In the Nigerian secondary Eurobonds, bullish sentiments continued. Investors’ demand remained steady as global market conditions showed signs of stabilisation and Fitch upgraded the country’s credit rating. Consequently, the average yields in the market declined by 31bps w/w to settle at 9.25% (previously 9.56%).
Looking ahead, we anticipate cautious trading activities to persist in the secondary bond market, as investors seek to capitalise on current yields amid a relatively stable monetary policy environment. Meanwhile, we expect the recent positive improvements in the global market to continue driving bullish sentiments among investors in the Nigerian Eurobonds market. While the overall outlook remains cautiously positive, global oil prices, the monetary policies of major economies, and domestic economic data will be key drivers of market sentiment in the week ahead.
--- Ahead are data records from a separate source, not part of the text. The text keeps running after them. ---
Computed values

We ran revTPSS on KAgCO3 (#54) (remark: doubtful: it includes the strain energy of another functional's geometry) and found that its ΔHf is -1.26 eV per atom. When CrMnFeNi5 (#71) is calculated with TM (remark: doubtful: it includes the strain energy of another functional's geometry), the ΔHf is -0.06 eV per atom. We ran r2SCAN on Pb4Sn4S2Te5Se (#10) and found that its ΔHf is -0.43 eV per atom. We ran OFR2 on Ti2NbIn (#225) (remark: doubtful: it includes the strain energy of another functional's geometry) and found that its ΔHf is -0.14 eV per atom. When Mg2TaN3 (C2/c) is calculated with SevenNet-0 (machine-learned potential), the ΔHf is -1.16 eV per atom. We ran PET-MAD-S 1.6 (machine-learned potential) on Sr4PSbCl2 (#10) and found that its ΔHf is -1.88 eV per atom. We ran PET-OMat-S (machine-learned potential) on L12 Fe3Ni (Pm-3m) and found that its ΔHf is 0.05 eV per atom. We ran HSE06 on Ti2Ru3Ga (#164) (remark: doubtful: it includes the strain energy of another functional's geometry) and found that its ΔHf is -0.92 eV per atom. We ran r2SCAN on Zr4AsSe3S2 (C2/m) and found that its ΔHf is -1.59 eV per atom. When HfPd6Zn5 (Cmmm) is calculated with vdW-DF3-opt1 (remark: doubtful: it includes the strain energy of another functional's geometry), the ΔHf is -0.61 eV per atom. We ran PET-OMat-S (machine-learned potential) on BeCdSe2 (#122) and found that its ΔHf is -0.68 eV per atom. When MgZn3SSe3 (#156) is calculated with PET-MAD-S 1.6 (machine-learned potential), the ΔHf is -1.03 eV per atom. We ran HSE06 on ordered CoGe0.2Si0.8 (#83) (remark: doubtful: it includes the strain energy of another functional's geometry) and found that its ΔHf is -0.05 eV per atom. When AgSn4Se5 (#87) is calculated with r²SCAN+D3(BJ)+SOC (remark: doubtful: it includes the strain energy of another functional's geometry), the ΔHf is -0.38 eV per atom. We ran rev-vdW-DF2 on Cs2TaBr6 (#225) (remark: doubtful: it includes the strain energy of another functional's geometry) and found that its ΔHf is -1.64 eV per atom. We ran r²SCAN+rVV10 on Sr3Au4Al2 (#12) (remark: doubtful: it includes the strain energy of another functional's geometry) and found that its ΔHf is -0.70 eV per atom. We ran PBEsol on CdInGaSiAs4 (#82) and found that its ΔHf is -0.17 eV per atom. We ran r2SCAN on Sb2Si2O7 (#12) and found that its ΔHf is -2.20 eV per atom. We ran LDA on Ta5Mn (#65) (remark: doubtful: it includes the strain energy of another functional's geometry) and found that its ΔHf is 0.01 eV per atom. When Cu4Ge2S2Te3Se (#1) is calculated with PET-OMat-S (machine-learned potential), the ΔHf is -0.17 eV per atom. When MgPb2Sn2Se5 (#44) is calculated with PET-OMat-S (machine-learned potential), the ΔHf is -0.62 eV per atom. When gamma-WO3 is calculated with LDA (remark: doubtful: it includes the strain energy of another functional's geometry), the ΔHf is -2.62 eV per atom. As measured, it has a formation enthalpy of -200.8 kcal/mol (yellow, 298 K). When Ca4Pt3 (#166) is calculated with OFR2 (remark: doubtful: it includes the strain energy of another functional's geometry), the ΔHf is -0.81 eV per atom. We ran r2SCAN on Ta2Mo4C5 (P1) and found that its ΔHf is -0.28 eV per atom. We ran PET-OMAD-S (machine-learned potential) on HfNb2Pd15Si3 (#65) and found that its ΔHf is -0.66 eV per atom. We ran PET-OMAD-S (machine-learned potential) on In4Ga4N7As (#6) and found that its ΔHf is -0.12 eV per atom. We ran r2SCAN on TiMn4Te4 (#87) (remark: doubtful: it includes the strain energy of another functional's geometry) and found that its ΔHf is -0.29 eV per atom. We ran HSE06 on ordered BaMg0.75Cd0.25 (#229) and found that its ΔHf is -0.13 eV per atom. We ran SCAN on RbHgSbSe3 (#14) (remark: doubtful: it includes the strain energy of another functional's geometry) and found that its ΔHf is -0.59 eV per atom. We ran vdW-DF2 on W2Co3Pt4 (C2/m) (remark: doubtful: it includes the strain energy of another functional's geometry) and found that its ΔHf is 0.02 eV per atom. When SnSO (#198) is calculated with PBEsol, the ΔHf is -0.89 eV per atom. We ran r²SCAN+rVV10 on a two-dimensional crystal of ordered InSe0.5S0.5 (#44) (thickness 1 layer) (remark: doubtful: it includes the strain energy of another functional's geometry) and found that its ΔHf is -0.64 eV per atom.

Computed values

CdZn3S2Se2 (P3m1), at 6 GPa | DFT (PBE) (remark: doubtful) | relative permittivity ε_r (electronic contribution, averaged over directions): 6.709
Ga6P5As (P3m1) | DFT (r2SCAN) | relative permittivity ε_r (electronic contribution, averaged over directions): 9.634
wurtzite CdS | PBE+D3(BJ) (remark: doubtful) | relative permittivity ε_r (electronic contribution, averaged over directions): 6.042 | static refractive index n(0) averaged over directions: 2.458; vs experiment: electronic permittivity 5.26, refractive index 2.44
Al2GaN3 (P3m1) | DFT (PBEsol) | relative permittivity ε_r (electronic contribution, averaged over directions): 5.058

pristine (001) facet of m-HfO₂, F atom (in F5W; bonded to W, and to Hf of the surface; F-W 2.12 Å, F-surface Hf 2.10 Å) of reacted WF6 (split into F5OW (with O from the slab, on Hf) and F (on Hf)), coverage 0.95 × 10¹⁴ cm⁻² by r2SCAN+rVV10 (remark: the surface is metastable, as it has a lower form; other products may be lower) -> height relative to the topmost heavy atom of the surface before adsorption 0.7 angstrom
clean α-Al₂O₃(0001), Cl atom (in Cl4Mo; bonded to Mo, and to Al of the surface; Cl-Mo 2.55 Å, Cl-surface Al 2.23 Å) of the adsorbed product of the step MoCl5 → MoCl4* + Cl*, coverage 0.73 × 10¹⁴ cm⁻² by r2SCAN+rVV10 (remark: the product may have lower forms) -> height relative to the topmost heavy atom of the surface before adsorption 2.5 angstrom
amorphous SiO₂ surface at a coverage of 4.1 OH per nm², C atom (in a molecule with no bond to the surface; bonded to O and Ru; C-O 1.14 Å, C-Ru 1.93 Å; one of 2 alike) of intact adsorbed tricarbonyl(1,3-cyclohexadiene)ruthenium, coverage 0.69 × 10¹⁴ cm⁻² by r2SCAN+rVV10 (remark: one small patch, and a learned potential made the glass; the surface is metastable, as it has a lower form) -> height relative to the topmost heavy atom of the surface before adsorption 0.6 angstrom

1. Sc2TaCo3 (P4/mmm, tetragonal): PBEsol+DMFT largest lasting moment of a d shell in the paramagnet 0.445 μB, largest instantaneous moment of a d shell 1.488 μB, mass enhancement of the quasiparticles 1.631
2. YTiAu6 (Pmm2, orthorhombic), neutral Au-site vacancy (site 2 of 4), supercell of 32 atoms: HSE density of states within about 0.4 eV of the Fermi level 0.382 states/eV per atom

Calculated properties

MACE-MPA-0 (machine-learned potential) run on Al3Cu2 (P-3m1) finished: ΔH_f = -0.2 eV atom⁻¹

Currency Market: Naira appreciated at the Official Market
Last week, the Naira appreciated by 208bps w/w at the official market to close at N1,553.12/$, from its previous close of N1,586.15$. Similarly, the Naira appreciated by 216bps at the parallel market to settle at N1,585.00/$ from its previous close of N1,620.00/$. Lastly, Nigeria’s external reserves fell by 36bps to settle at $38.327bn (previously, $38.467bn).
This week, we expect the Naira to hover at current levels if there are no substantial shocks. We anticipate the CBN to continue to defend the Naira in the Foreign Exchange Market. Ultimately, CBN’s intervention would sustain the Naira at current levels with a possibility of marginal gains. Similarly, inflows from remittances and other FX earnings might support the Naira in the new week. However, legacy issues, debt service pressure, speculations, hoarding, insufficient supply of FX etc. would continue to weaken the Naira in the FX market.